To view all the command line options for loading file contents in different formats into the product and understand their meanings, can use the following command:

docker exec spark /bin/bash -c '/opt/spark/bin/spark-submit --class com.actian.spark_vector.loader.Main /opt/spark/loader/spark_vector_loader.jar --help

Examples of Loading Data with Spark-Vector Loader

The following sections show sample data files and the commands used to load their contents into Vector using the Spark-Vector Loader.

CSV File with Header

employee_header_test.csv

"name"|"salary"

"abc"|100

"xyz"|150

Command

docker exec spark /bin/bash -c '/opt/spark/bin/spark-submit --class com.actian.spark_vector.loader.Main /opt/spark/loader/spark_vector_loader.jar load csv -sf /opt/user_mount/employee_header_test.csv -vh localhost -vi VW -vd testdb -vu actian -vp actian -ct true -tt svc_csv_with_header -sc "|" -sh true

Note: This command will create a table if –ct true is used

CSV File without Header

employee_test.csv

"abc"|100

"xyz"|150

Command

docker exec spark /bin/bash -c '/opt/spark/bin/spark-submit --class com.actian.spark_vector.loader.Main /opt/spark/loader/spark_vector_loader.jar load csv -sf /opt/user_mount/employee_test.csv -h "name string,salary int" -vh localhost -vi VW -vd testdb -vu actian -vp actian -ct true -tt svc_csv_without_header -sc "|"

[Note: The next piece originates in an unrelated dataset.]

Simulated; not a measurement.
{"formula": "BiMnPa2O8", "space_group": "I-4", "property": "band gap", "method": {"name": "HSE06, without phonons or spin–orbit coupling, but for the values that name the coupling", "program": "dft", "known_error": "In our tests on 44 magnetic insulators of 3d metals, HSE06 missed the measured gap, mostly an edge of absorption, by 0.7 eV on average, and was usually too wide."}, "notes": ["That is with the moments along c, and is only an estimate, since a magnet's band edges may be other states in the two methods.", "Coordinates of k are in the reciprocal axes of the conventional cell.", "The remaining notes are on the crystal's structure and ground state.", "Few compounds of Pa have been made, so a missing competing phase is likelier than usual.", "r²SCAN can choose the wrong magnetic order, or give one to a crystal that really has none."], "caution": "The crystal's structure or ground state is in some doubt; see the notes after the results.", "values": {"band_gap_eV": 1.92, "gap_type": "direct", "valence_top_at": "zone-boundary point k = (0.5, 0.5, 0.5)", "conduction_bottom_at": "zone-boundary point k = (0.5, 0.5, 0.5)", "least_direct_gap_eV": 1.92, "band_gap_with_spin_orbit_eV": 1.87}, "structure": {"cell": {"a": 5.403, "c": 10.886}, "sites": [["Bi", "2a", 0, 0, 0], ["Mn", "2c", 0, 0.5, 0.25], ["Pa", "2b", 0, 0, 0.5], ["Pa", "2d", 0, 0.5, 0.75], ["O", "8g", 0.1886, 0.2938, 0.5936], ["O", "8g", 0.2056, 0.2615, 0.3343]], "relaxed_in": "r²SCAN", "starting_structure": "a calculated one from the Alexandria database"}, "ground_state": {"method": "r²SCAN", "program": "dft", "energy_above_hull_meV_per_atom": 113, "band_gap_eV": 0.62, "band_gap_with_spin_orbit_eV": 0.57, "magnetic_order": "ferromagnetic", "kind_of_order_is_decided_in_this_method": false}, "notes_on_the_results": {"notes": ["Both edges belong to the majority spin.", "The gap with spin–orbit coupling is HSE06's, less the 0.05 eV that the coupling takes from the gap in r²SCAN on this structure.", "The coupling changes the ground state's gap by at most a third, and on average narrows its direct gaps by under a third of the least one, so the bands are taken not to be inverted by it.", "The remaining notes are on the crystal's structure and ground state.", "The magnetic order is undecided, since the lowest states are too close to rank with confidence.", "The gap depends on the order: in r²SCAN and on the same k-points, another state, with opposed spins and no net moment, has a gap that is 0.20 eV wider."]}, "run_times": {"this_property": ["HSE06 single point (12 atoms, 4×4×4 k-mesh, spin-polarised): 2.1 min on 16 vCPUs (Intel Xeon)."]}}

This command will create a table if –ct true is used.

JSON File

employee_test.csv

{"name":"Michael", "salary":3000}

{"name":"Andy", "salary":4000}

{"name":"Justin", "salary":5900}

{"name":"Berta", "salary":4800}

{"name":"Raju", "salary":3900}

{"name":"Chandy", "salary":5500}

{"name":"Joey", "salary":3500}

{"name":"Mon", "salary":4000}

{"name":"Rachel", "salary":4000}

Command

docker exec spark /bin/bash -c '/opt/spark/bin/spark-submit --class com.actian.spark_vector.loader.Main /opt/spark/loader/spark_vector_loader.jar load json -sf /opt/user_mount/employee_test.json -vh localhost -vi VW -vd testdb -vu actian -vp actian -ct true -tt svc_json'help

This command creates a table if –ct true is used and -ac true is used to allow unquoted JSON fields.

Parquet File

Userdata.parquet

Column details:

column# column_name hive_datatype

===============================================

1 registration_dttm timestamp

2 id int

3 first_name string

4 last_name string

5 email string

6 gender string

7 ip_address string

8 cc string

9 country string

10 birthdate string

11 salary double

12 title string

13 comments string

Command

docker exec spark /bin/bash -c '/opt/spark/bin/spark-submit --class com.actian.spark_vector.loader.Main /opt/spark/loader/spark_vector_loader.jar load json -sf /opt/user_mount/userdata.parquet -vh localhost -vi VW -vd testdb -vu actian -vp actian -ct true -tt svc_parquet -cols "registration_dttm,id,first_name,last_name,email,gender,ip_address,cc,country,birthdate,salary,title"'

This command creates a table if –ct true is set. The option -cols is used to specify the columns to load into a Vector table. The command mentions all columns except comments so it will create a table svc_parquet with all columns except the comments column.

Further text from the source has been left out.